I respectfully disagree with the Law Librarian Blog on this issue. I find myself referring researchers to judicial definition sources frequently. Westlaw Canada’s Words and Phrases search template, Lexis Nexis Quicklaw’s Canadian Legal Words and Phrases, and Maritime Law Books Judicially Defined Words search template are all frequently used sources in our law firm environment. Gary has great post here at Slaw comparing the services.

Perhaps the usefulness of these sources is best felt by the legal practitioner who is trying to do the best work of gathering the most relevant material in the shortest amount of time. Do you still use words and phrases sources?

Comments

  1. I’m not a lawyer, but I work in a law library and definitely use W&P tools all the time.

    I often refer law students to the templates on Westlaw. You should see their eyes light up when they realise such a tool exists – they’ve usually just spent an hour typing the word or phrase into a general search box and are pulling their hair out because they’re getting hundreds of results but not finding any actual interpretation.

    The editorial consideration that goes into a W&P tool is extremely valuable. I think we would all be at a huge loss if they were no longer published.

  2. Soon after the launch of Words and Phrases on LexisNexis Quicklaw, I was advised by our systems staff that it was one of the most used search templates on the service. Customer demand subsequently led to Words and Phrases being added to Westlaw Canada.

    The author of the comments describing the new words and phrases product on Westlaw as a “relic” needs a reality check. The resource consisting of 1 million terms including many never before made available online sounds to me like a significant development. There are of course those who consider me to be a relic – I may be a bit prejudiced in that regard.

  3. I have found practitioners do need this tool: when you are drafting an agreement, the difference of a word can mean so much! Precision is key. Having a quick tool to determine how the courts have interpreted the meaning makes the whole research process so much easier. If the publishers had not done this already I expect the law firms’ knowledge management departments would have invented it by now.

  4. I use them all the time now with a preference for the Westlaw Canada product. I tend to use print less. Not sure, however, that Thomson needs to maintain both Sanagan and their blue Words and Phrases set in print; seems kind of redundant to have two similar products.

    For point of clarification: there was a huge Words and Phrases (West US) publication that covered a whole row of shelves at the Bora Laskin, kept up-to-date by pocket parts. However, there never was (to my knowledge) a direct online equivalent until the recent announcement referenced in the post above. Prior to a US database to search Words and Phrases on Westlaw US meant choosing “Words and Phrases” as a segment/field in whatever case law or legislative database you were in.

  5. Words and Phrases (and dictionaries) are our most used resources in my library, and they are used by all practice groups. It is one of the first resources I impress upon our students. I collect as many as I can.

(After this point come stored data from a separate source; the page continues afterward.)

Computed values

amorphous Al2O3 with 7.2 OH per nm², reaction O-H* + Hf(MeCp)2Me(OMe) → O-Hf(MeCp)2(OMe)* + CH4 (Hf(MeCp)2Me(OMe) = methoxo(methyl)bis(methylcyclopentadienyl)hafnium), 2.22 nm² cell; ωB97M-V//r2SCAN+rVV10 (remark: r2SCAN+rVV10 missed its lab check on barriers; includes a rearrangement of the surface; one patch of a glass that a learned potential made; the slab has a lower form); activation barrier (from the adsorbed state) 0.82 eV
clean Si(001)-(2×1) surface with a nearby Ga atom in the nearest equivalent top site without a bond to the reaction site, reaction BH3(g) → BH2* + H* (dissociative adsorption) at the two atoms of one dimer (bare Si and bare Si), 2.36 nm² cell; RPBE//r2SCAN+rVV10 (remark: r2SCAN+rVV10 missed its lab check on barriers); activation barrier (from the adsorbed state) 0.08 eV; transition-state energy (relative to the separated reactants) -1.57 eV; reverse barrier 0.05 eV
bare Ru(0001), reaction TiCl4 → TiCl4* (between the inhibitors) at a full inhibitor layer of butanethiol (bound by BuSH → C4H9S* + ½ H2; 5.7 per nm²), less one molecule per cell,, 1.57 nm² cell; rev-vdW-DF2//r2SCAN+rVV10 (remark: not checked against measurements; the adsorbed precursor is ionized, so this holds only at about one per cell; the inhibitors move aside, over an unknown barrier; the top may be a constrained point on the way into the layer); activation barrier (from the adsorbed state) 0.83 eV
Si(001)-(2×1):H surface, apart from the reacting sites, reaction Ge2H6(g) → GeH3* + GeH3* (dissociative adsorption) at the two atoms of one dimer (bare Ge and bare Ge), 2.36 nm² cell; ωB97M-V//r2SCAN+rVV10 (remark: r2SCAN+rVV10 missed its lab check on barriers); activation barrier (from the adsorbed state) 0.55 eV; transition-state energy (relative to the separated reactants) -0.03 eV; reverse barrier 2.35 eV; overall barrier (largest rise from any state to a later one) 0.55 eV
otherwise H-passivated Si(110) surface, reaction GeCl4(g) → GeCl3* + Cl* (dissociative adsorption) at two bonded surface atoms (bare Si and bare Si), 1.25 nm² cell; RPBE//r2SCAN+rVV10 (remark: r2SCAN+rVV10 missed its lab check on barriers); activation barrier (from the adsorbed state) 0.24 eV; transition-state energy (relative to the separated reactants) 0.47 eV; reverse barrier 2.22 eV; overall barrier (largest rise from any state to a later one) 0.47 eV
amorphous SiO2 with a free OH density of 1.4 nm⁻², etch step (*O)3Si(OH) + HF(g) + HF(g) → (*O)2SiF(OH) + *OH + HF(g) (HF breaking the Si-O back bond, with a second HF as the proton's relay), at the Si that starts bonded to O at 1.62, O at 1.63, O at 1.65 and O at 1.66 Å, whose 1.66 Å bond breaks, 1.45 nm² cell; r2SCAN+rVV10 (remark: this method missed its lab check on barriers; a higher saddle may lie on the way; a lower adsorbed state, with the proton already passed, may exist; one patch of a glass that a learned potential made; one site of one small amorphous model; the surface is metastable, as it has a lower form); activation barrier (from the adsorbed state) 0.96 eV
a-HfO2 slab with 6.7 surface OH per nm², reaction C6H9* + H* → BuCCH at a full inhibitor layer of 1-hexyne (bound by BuCCH + OH* → C6H9* + H2O; 5.0 per nm²), 1.19 nm² cell; ωB97M-V//r2SCAN+rVV10 (remark: r2SCAN+rVV10 missed its lab check on layers' densities and losses; one patch of a glass that a learned potential made; the reference surface relaxed to a lower form); activation barrier 0.95 eV; reaction energy (to the adsorbed products) 0.05 eV; reaction energy (to the separated products) 0.65 eV; desorption energy of the gaseous product 0.60 eV
a-Si3N4 with 4.3 NH2/nm² and 4.3 NH/nm², reaction PhSH → SPh* + H* (by S-H scission, opening one of the surface's Si-N bonds; PhSH = benzenethiol), 1.16 nm² cell; optB88-vdW//r2SCAN+rVV10 (remark: r2SCAN+rVV10 missed its lab check on barriers; a lower path may exist; its edge-sharing tetrahedra may be unusually reactive; one patch of a glass that a learned potential made; the slab has a lower form); activation barrier (from the adsorbed state) 0.70 eV; transition-state energy (relative to the separated reactants) -0.20 eV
{"formula": "Zr4CoPt", "sg": "I422, No. 97", "case": "(1 0 0) surface, 6.5 Å film", "xc": "SOGGA", "calculated VBM–CBM gap [eV]": 0.00}
{"formula": "gallium(III) fluoride", "case": "thin film exposing the (10-10) face, about 7 Å thick, with Cl for the outermost F", "xc": "HSE06", "calculated VBM–CBM gap [eV]": 5.84}
{"formula": "HfCoAl", "sg": "P-62m", "case": "(10-10) surface, 11.8 Å film", "xc": "LDA", "calculated VBM–CBM gap [eV]": 0.00}
{"formula": "Zr2Rh2In", "sg": "P4/mbm, No. 127", "case": "(1 0 0) surface, 3.7 Å film", "xc": "r²SCAN+D3(BJ)-ATM+SOC", "calculated VBM–CBM gap [eV]": 0.00}
{"formula": "magnesium germanium nitride", "sg": "I-42d, No. 122", "case": "(1 1 0) surface, 6.6 Å film", "xc": "r2SCAN", "calculated VBM–CBM gap [eV]": 2.13, "observed": "MgGeN2 (Pna21): band gap = 4.28 eV (film, optical transmittance)"}
{"formula": "AuCoO2", "sg": "R-3m, No. 166", "case": "(11-20) surface, 12.9 Å film", "xc": "HSE06", "calculated VBM–CBM gap [eV]": 0.68}
{"formula": "SrAg2Zn", "sg": "R3m", "case": "(11-20) surface, 4.5 Å film", "xc": "r²SCAN+rVV10", "calculated VBM–CBM gap [eV]": 0.00}
{"formula": "PtCu2", "sg": "I41/amd, No. 141", "case": "(0 0 1) surface, 5.6 Å film", "xc": "r2SCAN", "calculated VBM–CBM gap [eV]": 0.00}
{"formula": "BaBePH", "sg": "P3m1, No. 156", "case": "(11-20) surface, 6.0 Å film", "xc": "HISS", "calculated VBM–CBM gap [eV]": 2.04}
{"formula": "Y5RhPd4", "sg": "P4/mmm, No. 123", "case": "(1 1 0) surface, 9.8 Å film", "xc": "MS-B86bl", "calculated VBM–CBM gap [eV]": 0.00}
{"formula": "Ni5GeAs2", "sg": "Immm, No. 71", "xc": "HISS", "calculated VBM–CBM gap [eV]": 0.00}
{"formula": "IrCuZnGa", "case": "thin film exposing the (100) face, about 10 Å thick, with Li for the outermost Cu", "xc": "HSE06", "calculated VBM–CBM gap [eV]": 0.00}
{"formula": "Pd2AuBi", "case": "thin film exposing the (110) face, about 9 Å thick", "xc": "HSE12s", "calculated VBM–CBM gap [eV]": 0.00}
{"formula": "Sr2NiCu", "sg": "P63/mmc, No. 194", "case": "(10-10) surface, 10.8 Å film", "xc": "r2SCAN", "calculated VBM–CBM gap [eV]": 0.00}
{"formula": "BaGa4", "sg": "I4/mmm, No. 139", "xc": "HSEsol", "calculated VBM–CBM gap [eV]": 0.00}
{"formula": "L12 MnNi3", "sg": "Pm-3m, No. 221", "xc": "HSE06", "calculated VBM–CBM gap [eV]": 0.00, "observed": "band gap = 0 eV (ordered fcc, metallic, no gap)"}
{"formula": "V3S2", "sg": "I4/mmm, No. 139", "case": "two-dimensional (2D) nanosheet, 1 layer", "xc": "rVV10", "calculated VBM–CBM gap [eV]": 0.00}
{"formula": "La2OS2", "sg": "Cmc21, No. 36", "xc": "PBEsol", "calculated VBM–CBM gap [eV]": 1.98}
{"formula": "Cu5P2", "sg": "Ibam, No. 72", "xc": "HSE06", "calculated VBM–CBM gap [eV]": 0.00}
{"formula": "Co2Si", "sg": "Pnma", "case": "(110) surface, 4.4 Å film", "xc": "HSE06", "calculated VBM–CBM gap [eV]": 0.00, "observed": "bulk Co2Si (Pnma): band gap = 0 eV (metallic, no gap)"}
{"formula": "CsRbBi2O5", "sg": "P1, No. 1", "xc": "GW (G0W0@r²SCAN)", "calculated VBM–CBM gap [eV]": 2.79}
{"formula": "Y3ScAg2", "sg": "P4/mmm", "case": "(110) surface, 10.0 Å film", "xc": "HSE03", "calculated VBM–CBM gap [eV]": 0.00}
{"formula": "Mg4Zn3", "sg": "P63/m, No. 176", "case": "(0001) surface, 9.2 Å film", "xc": "HSE06", "calculated VBM–CBM gap [eV]": 0.00}
{"formula": "Sc4AgZn", "sg": "P4/mmm", "xc": "WC", "calculated VBM–CBM gap [eV]": 0.00}
{"formula": "SrRh2Zn", "sg": "R-3m", "case": "(10-10) surface, 7.6 Å film", "xc": "HSE06", "calculated VBM–CBM gap [eV]": 0.00}
{"formula": "HfPtGe", "sg": "Pnma, No. 62", "case": "(0 0 1) surface, 19.1 Å film", "xc": "WC", "calculated VBM–CBM gap [eV]": 0.00}
{"formula": "Sr2ZnPBi", "sg": "P21/m, No. 11", "case": "(0 1 0) surface, 4.5 Å film", "xc": "PBEsol+D3(BJ)", "calculated VBM–CBM gap [eV]": 1.09}
{"formula": "LaCoPdSb2", "sg": "P4/nmm, No. 129", "case": "(1 1 0) surface, 9.0 Å film", "xc": "HSE06", "calculated VBM–CBM gap [eV]": 0.00}
{"formula": "PbSbO2I", "sg": "P21/m, No. 11", "case": "(1 1 0) surface, 11.0 Å film", "xc": "HSE06", "calculated VBM–CBM gap [eV]": 3.23, "observed": "bulk PbSbO2I (alloy, I4/mmm): band gap = 2.48 eV (UV/Vis diffuse reflectance)"}
{"formula": "Ta6WC7", "sg": "C2/m, No. 12", "case": "(0 0 1) surface, 13.9 Å film", "xc": "r²SCAN+SOC", "calculated VBM–CBM gap [eV]": 0.00}
{"formula": "VGeO4", "sg": "I41md, No. 109", "case": "(1 1 0) surface, 8.9 Å film", "xc": "LDA+U", "calculated VBM–CBM gap [eV]": 1.40}
{"formula": "SrNiAl2", "sg": "R-3m, No. 166", "case": "(11-20) surface, 12.5 Å film", "xc": "HSE06", "calculated VBM–CBM gap [eV]": 0.00}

  6. As I have said publicly on more than one occasion, the Words and Phrases part of the Canadian Abridgement is one of the most useful tools we have for issues where the applicable legal category is not easily retrieved, and one needs some Swan-like serendipity.

    I use the huge West publication, especially in dealing with statutory terms.

    And don’t overlook the All ER Words and Phrases references, but it’s not anything like as well done as the Abridgement.